There is a dead assignment left before .L11. Let's remove all dead assignments:

_strncpy:
	move.l a2,-(sp)
	move.l d2,-(sp)
	move.l 12(sp),d0
	move.l 16(sp),a2
	move.l 20(sp),d1
	jeq .L11

	move.l d0,a0
.L6:
	move.b (a2)+,(a0)+
	jeq .L15
	subq.l #1,d1
	jne .L6

.L11:
	move.l (sp)+,d2
	move.l (sp)+,a2
	rts
.L15:
	move.l a0,a1
	subq.l #1,d1
	add.l d1,a1
	jeq .L11
.L8:
	clr.b (a0)+
	cmp.l a1,a0
	jeq .L11
	clr.b (a0)+
	cmp.l a1,a0
	jne .L8
	jra .L11

regrename

Now regrename can be run again.

shrink_stack_frame

Since the stack frame already exists, some stack cleanup must be done. Push/pop for unused regs is removed:

_strncpy:
	move.l 4(sp),d0
	move.l 8(sp),a1
	move.l 12(sp),d1
	jeq .L11
	move.l d0,a0
.L6:
	move.b (a1)+,(a0)+
	jeq .L15
	subq.l #1,d1
	jne .L6
.L11:
	rts
.L15:
	move.l a0,a1
	subq.l #1,d1
	add.l d1,a1
	jeq .L11
.L8:
	clr.b (a0)+
	cmp.l a1,a0
	jeq .L11
	clr.b (a0)+
	cmp.l a1,a0
	jne .L8
	jra .L11

Result

Writing the same function in assemble will yield a still better version.

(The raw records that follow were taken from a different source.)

triclinic ordered NaHg0.5Zn0.5F4 in P-1
functional: ML-DFT-r2SCAN
hole mass: 8.8 m_0

orthorhombic KMgMoF6 in Imma
functional: ML-r²SCAN+U
hole mass: 8.4 m_0

trigonal Ca10(VO4)6Se in P-3
functional: ML-DFT-r2SCAN
hole mass: 21.9 m_0

CsBiOF4 in Pm-3m
functional: ML-DFT-r2SCAN
hole mass: 2.48 m_0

Surrogate-model predictions for materials that may not exist (not simulated directly)

[ML-r²SCAN] MgAlO(BO3) (space group P21/c): valence-band separation Ev1 − Ev2 = 0.003 eV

Estimates, from a fitted model

For each compound: ML-estimated average volume per atom [Å³]; ML-estimated highest phonon frequency [cm⁻¹]; ML-estimated Young's modulus [GPa]; ML-estimated melting point [K]
K2MgBr4 (Pnma, orthorhombic) is 32.1, 254, 21.9, 810
B0.37C0.63Nb2S is 13.92, 690, 259, 2300
H15W3C15Cl11 is 14.61, 3155, 14.3, 500
SrNiSi2.7Ge0.3 (I4mm) is 17.49, 368, 145, 1400
CoTlPO4 is 14.71, 1127, 59, 1100
MgCd3S4 is 24.3, 339, 48.4, 1600
Zn4N6O19 is 11.96, 1533, 32.8, 580
CsAg3O2 is 23.2, 518, 22.2, 900
CdS2Sn is 23.2, 280, 47.7, 1000
Mg4AsO6F is 10.86, 891, 162, 1900
CsNO3Se6Si4 is 24.4, 1177, 32.7, 930
Sr2Ce2SbO6 is 16.77, 619, 118, 2000
SrRh2O4 is 11.59, 609, 179, 1900
Na2S4Mo is 24.0, 484, 23.8, 860
KBrH8C6N4 is 11.94, 3095, 18.2, 530
NiTeC3H10N2 is 10.37, 3231, 23.3, 490
Na2CsAlP2 is 25.6, 409, 42.8, 1100
Zr2Ga8Rh is 17.04, 267, 148, 1400
CdFe2Si2 is 13.91, 442, 197, 1300
Na3Y14Ta6O36 is 12.98, 821, 182, 2200
KHo3V2Zn2O12 is 13.14, 855, 130, 1600
C2Ni0.8Co0.2Ho is 11.92, 1069, 235, 1800
TlO3 is 13.35, 920, 68, 790
Cu2In2SiS6 is 20.6, 536, 65, 1300
AsH5CFO2 is 10.17, 2921, 18.1, 390
CsH2C3S is 16.65, 3125, 12.7, 550
Tm2PbSe4 is 26.5, 184, 75, 1600
CdBiTe2Cl is 30.4, 180, 38.1, 870
Bi14PdCl16 is 30.1, 232, 23.5, 610
TiFeGe is 14.12, 331, 201, 1700
K7La3AuBr15Cl4 is 33.4, 234, 19.6, 810
KCr2NO4F2 is 13.18, 1158, 76, 1100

# Approximate values from a learned model

We ran ML-DFT-r2SCAN on BeNb2O6 [C2/c, #15] and found that its orientation-averaged linear expansion coefficient α(300 K) is 4 ppm/°C. We ran ML-DFT-r2SCAN on N2Sc2Se [C2/c, #15] and found that its r2SCAN electronic dielectric constant is 10. When La3Sc2Si10Sr3Y2 [R-3m, #166] is calculated with ML-DFT-r2SCAN, the incompressibility is 66 GPa. We ran ML-DFT-r2SCAN on InNb5 (110) [Cmmm, #65] and found that its E_surf is 2.2 J/m2.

{"compound": "orthorhombic BaAg2SnS4", "space_group": "#23", "method": "ML-DD-r2SCANH with spin-orbit coupling", "estimated band gap Eg [eV]": 1.7}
A fitted model's guesses for possibly hypothetical materials (not simulated directly):

[ML-r2SCAN] MnRuFe2 [P4/nmm]: minimum principal-axis bare plasma energy ħω_p,min = 2.70 eV
[ML-r2SCAN] Y3CoIn3Ge2 [P-62m]: minimum principal-axis bare plasma energy ħω_p,min = 2.40 eV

Surrogate-model predictions for known or invented materials (not simulated directly).

## Li3Ag7P4 (C2/m)
ML-r2SCAN results
shear modulus μ: 26.2 GPa

## DyCu4Al8 (#139)
ML-r2SCAN results
shear modulus μ: 74 GPa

{"compound": "(Mo,Li)Ox-inserted amorphous SiO2/HfO2 (inserted cations: 75% Mo, 25% Li)", "method": "ML-DFT (r2SCAN)", "remark": "a learned potential made the glass; this method failed a lab check; the HfO2 is largely crystalline", "threshold-voltage change (ΔVTH) [V]": -0.570}
{"compound": "Fe3Te", "space_group": "Pm-3m", "system": "Fe and Te on each other's sites, charge: 0", "method": "ML-DFT (r2SCAN)", "defect formation energy E_form of a closely spaced antisite pair [eV]": 2.28}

Output of a DFT surrogate (not calculations).

Calculations on BaLaPd<sub>2</sub> [P4/mmm] with ML-r²SCAN yield an average imaginary part of the interband relative permittivity (800–2500 nm) of 11.
Calculations on Sr3AlAs3 [Cmce] with ML-r2SCAN+rVV10 yield a stiffness coefficient c<sub>12</sub> of 27 GPa.
With ML-r²SCAN, we obtain for tungsten pentoxide [C2/m] an E<sub>coh</sub> per atom of 6.5 eV per atom.
Calculations on Ba<sub>6</sub>AgSi<sub>2</sub> [Immm] with ML-r²SCAN yield a free-carrier plasma energy without interband screening of 1.3 eV.
Calculations on Sc<sub>3</sub>TiIr<sub>4</sub> [P4/mmm] with ML-r²SCAN yield a T<sub>CW</sub> of 153 K.
With ML-r2SCAN+rVV10, we obtain for Hg<sub>2</sub>GaSn [I-42d] a volume of 25 Å3/atom.
Calculations on SrCu3O4 [Cmmm] with ML-PBEsol+U yield a highest infrared intensity among the vibrational modes of 1522 km/mol.
Calculations on MnCa<sub>7</sub>N<sub>8</sub> [Fm-3m] with ML-r²SCAN yield a real part of the relative permittivity at 633 nm of 4.
With ML-r²SCAN, we obtain for LaRuCu [P4/nmm] an imaginary dielectric function ε<sub>2</sub> (interband only) at 0.75 eV of 36.
With ML-r²SCAN, we obtain for ZnAl2GeN4 [I-42m] a stiffness coefficient c<sub>12</sub> of 152 GPa.
Calculations on Zr<sub>2</sub>PN [Cmcm] with ML-r²SCAN yield a stiffness coefficient c<sub>66</sub> of 109 GPa.
With ML-r²SCAN, we obtain for Fe<sub>2</sub>Rh<sub>2</sub>Ga [Cmmm] a bulk resistivity times mean free path along the axis where the product is largest of 20 ×10⁻¹⁶ Ω m².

Estimates, from a fitted model

For each compound: ML-estimated atomic volume [Å³ per atom]; ML-estimated melting point [K]; ML-estimated thermal conductivity [W/(m K)]; ML-estimated Debye temperature θ_D [K]
TiLiRbF6 | 14.40 814 1.64 317
Al3PtK | 20.3 1304 28.2 322
CaZrAl9BS18 | 20.3 1294 1.35 381
Au5Ce2F21 | 15.79 560 1.13 161
Mn2KBO3F2 | 13.53 1311 2.31 386
PbNbCsS4 | 28.8 1070 0.56 162
WYNdO6 | 13.52 2188 2.62 400
Sr2MnO1.82Cl2.18 | 19.09 1385 2.17 301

According to ML-r²SCAN+rVV10 and r²SCAN, CsNpS2 (space group P63/mmc) has a highest infrared intensity among the vibrational modes of 1172 km/mol.

According to ML-r²SCAN+U and HSE06, Cu2MnF8 (space group Fmm2) has a highest infrared intensity among the vibrational modes of 868 km/mol.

Estimates, from a fitted model

FeAl2Se4 is characterized by a room-temperature ML-estimated melting temperature of 1752 K. Nd2Rb12Hf3Br30 is characterized by a room-temperature ML-estimated melting temperature of 1015 K.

But for a compiler output, this result is quite ok.

Thoughts

The way how gcc-6 is working:

work with a abstract cpu
use an infinite set of pseudo registers
combine instructions to create instructions for the real cpu and use hard (real) registers
fix registers to conform the cpu constraints might be improvable. As far as I understand it now, it requires some fundamental changes, e.g. inventing a register mode which determines a pointer. Then the combine stage could use that information to chose correct registers. But this is a bigger modification.

My additional pass can be considered as non-intrusive and can be easily disabled via command line switch.

rev: 1.11